2. Am I right that x-y plane for us to see better, we need to rotate our head to right. I'm asking this strange question because in school, we're all used to seeing x-y plane as we look at the image, but here, it's rotated. I'm asking this because I did the whole image, components by myself and wondering if the idea of what I'm saying is correct.
2. we can imagine that Ex has the same direction as if we would imagine electric field lines pointed in the `k` direction(see image) and if we imagine `k` field line, it just hits the surface and doesn't "pass" through it(even one bit of it) , hence we don't include Ex due to this reason.

 

[kuruman]

You have $~~d\Phi_E=\mathbf{E}\cdot\mathbf{\hat n}~dA$.

According to your coordinate system, $~~\mathbf{\hat n}=\mathbf{\hat y}.$

So $~~d\Phi_E=\mathbf{E}\cdot\mathbf{\hat y}~dA=E_y~dA.$
Nuff said.

 

[Dale]

Are my Ex and Ey components drawn correctly ?

They seem fine to me.

Am I right that x-y plane for us to see better, we need to rotate our head to right.

If you would like to rotate your head then you certainly can. But I wouldn’t say that you “need to” do it.

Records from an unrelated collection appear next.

formula & symmetry & method & result \\
\hline
tetragonal CaCo$_{2}$SiP & I4mm, #107 & r2SCAN meta-GGA & C11 238 GPa; C12 42.1 GPa; C13 70.2 GPa; C33 165 GPa; C44 104 GPa; C66 98.3 GPa \\
Sr2CoWO6 & P-1 & r2SCAN+U & C11 213 GPa; C12 131 GPa; C13 99.5 GPa; C22 217 GPa; C23 103 GPa; C33 253 GPa \\
monoclinic MnFeNi$_{4}$ & C2/m, #12 & r2SCAN meta-GGA & C44 135 GPa; C55 82.1 GPa; C66 128 GPa; C15 22.8 GPa; C25 4.8 GPa; C35 -15.8 GPa \\
hexagonal Hf$_{3}$Mn$_{2}$In$_{3}$ & P$\bar{6}$2m, #189 & r2SCAN meta-GGA & C11 148 GPa; C12 35.6 GPa; C13 89.2 GPa; C33 139 GPa; C44 77.8 GPa \\
tetragonal ZrMnRu$_{2}$ & P4/mmm, #123 & r2SCAN meta-GGA & C11 324 GPa; C12 109 GPa; C13 138 GPa; C33 303 GPa; C44 108 GPa; C66 89.7 GPa \\
YI3 & R-3 & r2SCAN+rVV10 & C15 -1.4 GPa \\
Ti6PdZn & Pm-3 & r2SCAN meta-GGA & C11 213 GPa; C12 83.6 GPa; C44 42.8 GPa \\
trigonal Sc$_{4}$Mg$_{3}$In$_{2}$ & P$\bar{3}$m1, #164 & r2SCAN meta-GGA & C11 126 GPa; C12 33.6 GPa; C13 26.1 GPa; C33 114 GPa; C44 37.7 GPa; C14 -16.3 GPa \\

{"compound": "In8As8SeS31", "space_group": "P1", "method": "HSEsol", "formation energy from the elements [eV atom⁻¹]": -0.28}
{"compound": "GeSeS", "space_group": "P21/c", "method": "HSE06+D3", "V/N [Å³ per atom]": 24.5}
{"compound": "CaYO4B", "space_group": "Pnma", "method": "r²SCAN+U, at the ground state's structure", "estimated energy separation from the Ce³⁺ 5d state to the conduction band minimum [eV]": 0.41}
{"compound": "Ti8O13", "space_group": "R-3", "method": "HSE06", "theoretical band gap [eV]": 0.53}
{"compound": "ZnCo16Si15", "space_group": "Fm-3m", "method": "r2SCAN", "crystal density [g/cm³]": 7.05, "E_hull (compound itself excluded from the hull) [meV per atom]": 105, "cohesive energy of the solid [eV atom⁻¹]": 4.95, "DOS at E_F [per eV per atom]": 0.12}
{"compound": "C6N4(011) surface", "space_group": "P21/c", "method": "r²SCAN+rVV10", "surface energy per unit area [J m-2]": 0.15}
{"compound": "Ba7PbCu24O32", "space_group": "Fmmm", "method": "r²SCAN+U", "formation energy from the elements [eV atom⁻¹]": -1.29}
{"compound": "GaAgTeSe", "space_group": "Cc", "method": "r²SCAN+rVV10", "crystal density [g/cm³]": 5.86, "E_hull (compound itself excluded from the hull) [meV per atom]": 12, "cohesive energy of the solid [eV atom⁻¹]": 3.25}
{"compound": "Ir2FeTh(111) surface", "space_group": "P4/mmm", "method": "r2SCAN", "work function [eV]": 4.06}
{"compound": "In2GeTe", "space_group": "P-4m2", "method": "HSE06", "theoretical min. direct gap [eV]": 0.50, "theoretical E_g^SOC [eV]": 0.36}
{"compound": "Cd3HgS4", "space_group": "P-43m", "method": "the study of doping limits (r²SCAN+rVV10, against HSE06's band edges)", "n-type Fermi-level limit below E_C [eV]": -0.46}
{"compound": "C40 TaSi2(10-12) surface", "space_group": "P6222", "method": "r2SCAN", "work function [eV]": 4.87, "expt.": "TaSi2 (P6222): work function 4.71 eV (298 K)"}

we can imagine that Ex has the same direction as if we would imagine electric field lines pointed in the `k` direction(see image) and if we imagine `k` field line, it just hits the surface and doesn't "pass" through it(even one bit of it) , hence we don't include Ex due to this reason

Yes, exactly

 

[gionole]

Thanks everyone ! appreciate it. Finally, I understood it well enough. Have a good day.

 

[vanhees71]

Let's just do the calculation with clear definitions. Let the plane given by
$$\vec{x}(\lambda_1,\lambda_2)=\vec{x}_0+\lambda_1 \vec{e}_1 + \lambda_2 \vec{e}_2,$$
where for simplicity we can choose $\vec{e}_1$ and $\vec{e}_2$ being arbitrary orthogonal unit vectors parallel to the surface. Then the surface-element vector is
$$\mathrm{d}^2 \vec{f}=\mathrm{d} \lambda_1 \mathrm{d} \lambda_2 \frac{\partial \vec{x}}{\partial \lambda_1} \times \frac{\partial \vec{x}}{\partial \lambda_2}= \mathrm{d} \lambda_1 \mathrm{d} \lambda_2 \vec{e}_1 \times \vec{e}_2=\mathrm{d} \lambda_1 \mathrm{d} \lambda_2 \vec{n}$$
and the electric flux is
$$\Phi_{E}=\int_{a_1}^{a_2} \mathrm{d} \lambda_1 \int_{b_1}^{b_2} \mathrm{d} \lambda_2 \vec{n} \cdot \vec{E}[\vec{x}(\lambda_1,\lambda_2)].$$
Clearly defining the surface with some parametrization and then just calculating the surface-normal elements is much simpler than guessing (except in very simple geometrical situations).